▶ **HOW TO COMPLETE THIS TASK**
Answer these questions from the blog post on Christian writing.
(a) Which three gifts did the writer's spiritual gifts analysis show as the "top" ones?
(b) What has the writer not yet completed?
(c) Whose remarks on Mick's entry did further reading lead the writer to?

There's been a lot of discussion lately about what to write and how to write it. How should a character say something so as not to offend a particular audience, but yet somehow remain who he is and not say heck when he means hell.
Can a Christian in a book drink a glass of wine without making his brother stumble?
Can a Christian book contain the word damn or hell?
Am I somehow less of a Christian if a character I create says damn?
Am I not serving God if I write a story instead of a sermon?
Should all things written be happy-peachy-keen or should we tell stories of real redemption?
After several days of reading different sides of the discussion, I came to my conclusion.
This may seem very, very simplistic...but that's who I am.
God gave me a gift. He told me to use it to glorify Him.
Let's use an analogy. I took a spiritual gifts analysis and found (no surprises) my "top" gifts are teaching, leading, and evangelizing. I was VERY low on the mercy, compassion and giving type of gifts.
I teach in a style that's all my own. God gave me the natural ability to make people see things in a different light. I use it to lead women and to lead Bible studies and Sunday School. I also use it in my career. I lead and teach women there as well. And in both places the leading and teaching is wrapped in a neat little bundle of evangelism.
Try to stick me in a visiting the sick ministry and just talking about it puts a rock in my stomach and I start to freak out from the inside out. Put me in front of a room of women to talk to and I can breathe easy.
See the difference?
Now cut and paste that into the world of writing. God didn't ask me to write a book about (what I call) soft things. I'm not a fluffy-bunny kinda person. I'm not comfortable skating around issues. I want straight, to-the-point discussions. I'm bold, I want bold in return. I'm rough around the edges, I expect that I'll confront hard issue head-on. A lot of people don't "get" me. Gruff, bold people do.
Will anything I write be acceptable to the CBA. Honestly, highly doubtful. I don't know for sure though, I haven't yet completed a manuscript. Will I change my style of writing because I think the CBA won't pick me up. Absolutely not.
Here's the ultra-simplistic view I hold. I will write. I will trust that God will have the publisher all lined up for me when it is in His time. If He wants it out there, it will get out there come hell or high water. ;) Because ultimately He's in charge and if I don't obey His calling on my life, there simply won't be a publisher out there for my book. CBA or not.
I went blog reading and found Mick Silva had returned from a time at the Master's feet. (and may I say I'm glad he's back?) And further reading led me to Pat Loomis' remarks on Mick's entry.

▶ **SUPPLIED MATERIAL**

First-principles data

Compound & Symmetry & System & Functional & Remark & Result & expt. \\
\hline
rhombohedral Ti2NbCo6Ni3 & R3m, #160 & +1% biaxial strain parallel to (11-20), zero out-of-plane strain & HSE06 & - & ΔE vs. the undeformed cell 3.880 meV atom⁻¹; average in-plane stress (tensile positive) 5.363 GPa & - \\
monoclinic Cs6RbKHg4P4 & Cm, #8 & in the Cs6RbKAu4P4 lattice & PBEsol & - & mean nearest-neighbour distance 2.962 Å; average Hg-site bond length (2 nearest neighbors) 2.621 Å & - \\
mu-Mo6Co7 & - & - & v2-sregTM & - & computed E_gap 0.00 eV & - \\
CdHg3S4 & R3m & - & PBEsol & - & isotropic shear modulus μ (Hill approximation) 16.11 GPa; Hill-averaged Young's modulus 44.40 GPa; C11 88.46 GPa; C12 49.88 GPa; C13 43.89 GPa; C33 92.81 GPa & - \\
trigonal SnSc4Te7 & P-3m1, #164 & - & r2SCAN+rVV10 & - & computed E_gap 0.35 eV & - \\
tetragonal Hf3ScAs2 & P-4m2, #115 & - & PBEsol & - & D(E) averaged from about 0.2 eV below to about 0.2 eV above EF 0.681 states/eV per atom & - \\
monoclinic SrCaMg4O6 & C2/m, #12 & +1.5% (001) biaxial strain & PET-MAD-S 1.6 (machine-learned potential) & - & volume 12.1 Å^3/atom & - \\
monoclinic Mo2VSe6 & C2/m, #12 & - & r2SCAN+rVV10 & - & formation energy -0.67 eV/atom & - \\
TiGa2 & Cmmm & -2.4% uniaxial strain along [010] & r²SCAN & - & distance from titanium to the furthest atom in its first coordination sphere 3.005 Å; average transverse strain 0.620 % & - \\
monoclinic Y2WMoSi2C & Cm, #8 & - & SevenNet-0 (machine-learned potential) & - & volume 17.7 Å^3/atom & - \\
trigonal ZrTi3Bi2P2 & P3m1, #156 & - & HSE06 & - & D(E) averaged from about 0.2 eV below to about 0.2 eV above EF 0.275 states/eV per atom & - \\
antifluorite Li2S & - & - & PET-OMat-S (machine-learned potential) & - & isotropic shear modulus μ (Hill approximation) 32.71 GPa; Hill-averaged Young's modulus 77.34 GPa; C11 84.32 GPa; C12 18.69 GPa; C44 32.64 GPa; Voigt-Reuss-Hill Poisson ratio ν_VRH 0.182 & - \\
GeBiSbTe4 & Cm & - & r2SCAN+rVV10 & - & volume 32.4 Å^3/atom & - \\
Cu7Au2 & P-31m & - & EAM (force field) & - & volume 13.2 Å^3/atom & - \\
Zr2Co3Ni & R-3m & - & r²SCAN & - & ρ 8.613 g/cm³; mean nearest-neighbour distance 2.556 Å; lattice constant a 4.864 Å; unit cell dimension c 11.80 Å; average Co-site bond length (6 nearest neighbors) 2.427 Å & - \\
orthorhombic InSb & Cmcm, #63 & - & TM & doubtful: it relaxed to a cell whose proportions differ from the given one's by over 8% & volume 26.3 Å^3/atom & InSb (F-43m): volume = 34.12 Å³/atom (diffraction) \\
HfZrAg4 & Immm & on the lattice of HfZrZn4 & PBEsol & - & D(E) averaged from about 0.2 eV below to about 0.2 eV above EF 0.578 states/eV per atom & - \\
trigonal In5AlP3Sb3 & P3m1, #156 & - & r2SCAN+D3(BJ) & doubtful: it includes the strain energy of another functional's geometry & formation energy -0.25 eV/atom & - \\
hexagonal Ba2SrI6 & P-62m, #189 & under uniaxial strain of -1.6% in the [11-20] direction & DD-RSH-CAM & - & computed E_gap 4.49 eV & - \\
TaRhCoZn & F-43m & - & PBEsol & - & D(E) averaged from about 0.2 eV below to about 0.2 eV above EF 0.729 states/eV per atom; mean magnitude of the group velocity on the Fermi surface 2.656 10⁵ m/s; spin polarization ratio near the Fermi energy 21.21 %; max. atomic spin moment ms 0.501 Bohr magnetons; MAE (positive for easy axis) 0.000 meV atom⁻¹; magnetocrystalline anisotropy energy density (positive for an easy axis) 0.000 MJ/m³ & - \\
rhombohedral AgIn2F7 & R-3m, #166 & - & SevenNet-0 (machine-learned potential) & - & volume 14.0 Å^3/atom & - \\
trigonal BaCaAg2As2 & P-3m1, #164 & under uniaxial strain of +0.75% in the [11-20] direction & r²SCAN & - & ΔE vs. the undeformed cell 0.428 meV atom⁻¹; uniaxial normal stress (compression negative) 0.767 GPa & - \\
tetragonal Mg2Ni8ZnAu & P-4m2, #115 & - & PET-OMat-S (machine-learned potential) & - & lowest ω_opt(Γ) (< 0 if imaginary) 76.81 cm-1 & - \\
orthorhombic Sc2Al3P3S3 & Pmm2, #25 & - & PBEsol & - & volume 23.3 Å^3/atom & - \\
TaAl6 & C2/m & - & PBEsol & - & incompressibility 102 GPa & - \\
hexagonal Zr3IrCoNiAl3 & P-6, #174 & +2.4% (0001) biaxial strain & PBEsol & - & volume 16.1 Å^3/atom & - \\
orthorhombic Ba5SrTi4O14 & Amm2, #38 & at 4.5 gigapascals & PBEsol & - & electron effective mass 0.59 m_0 & - \\
tetragonal Cu5Al4 & I4/mmm, #139 & under uniaxial strain of -2% in the [100] direction & EAM (force field) & - & ΔE vs. the undeformed cell 3.045 meV atom⁻¹; uniaxial normal stress (compression negative) -3.939 GPa & - \\
orthorhombic BeHg3TeS3 & Amm2, #38 & - & HSE06 & - & formation energy -0.35 eV/atom & - \\
rhombohedral CoNi2Pd3 & R32, #155 & - & PBEsol & - & D(E) averaged from about 0.2 eV below to about 0.2 eV above EF 1.407 states/eV per atom; spin polarization ratio near the Fermi energy -78.25 %; max. atomic spin moment ms 2.060 Bohr magnetons & - \\
trigonal Cs2La2SSe3 & P3m1, #156 & - & HSE06 & - & computed E_gap 3.02 eV & - \\
C14H4S12 & P-1 & at 4 GPa & r2SCAN+D3(BJ)-ATM & - & computed E_gap 0.80 eV & - \\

▶ **EXERCISE OUTPUT**
(a) Teaching, leading, and evangelizing.
(b) A manuscript.
(c) Pat Loomis'.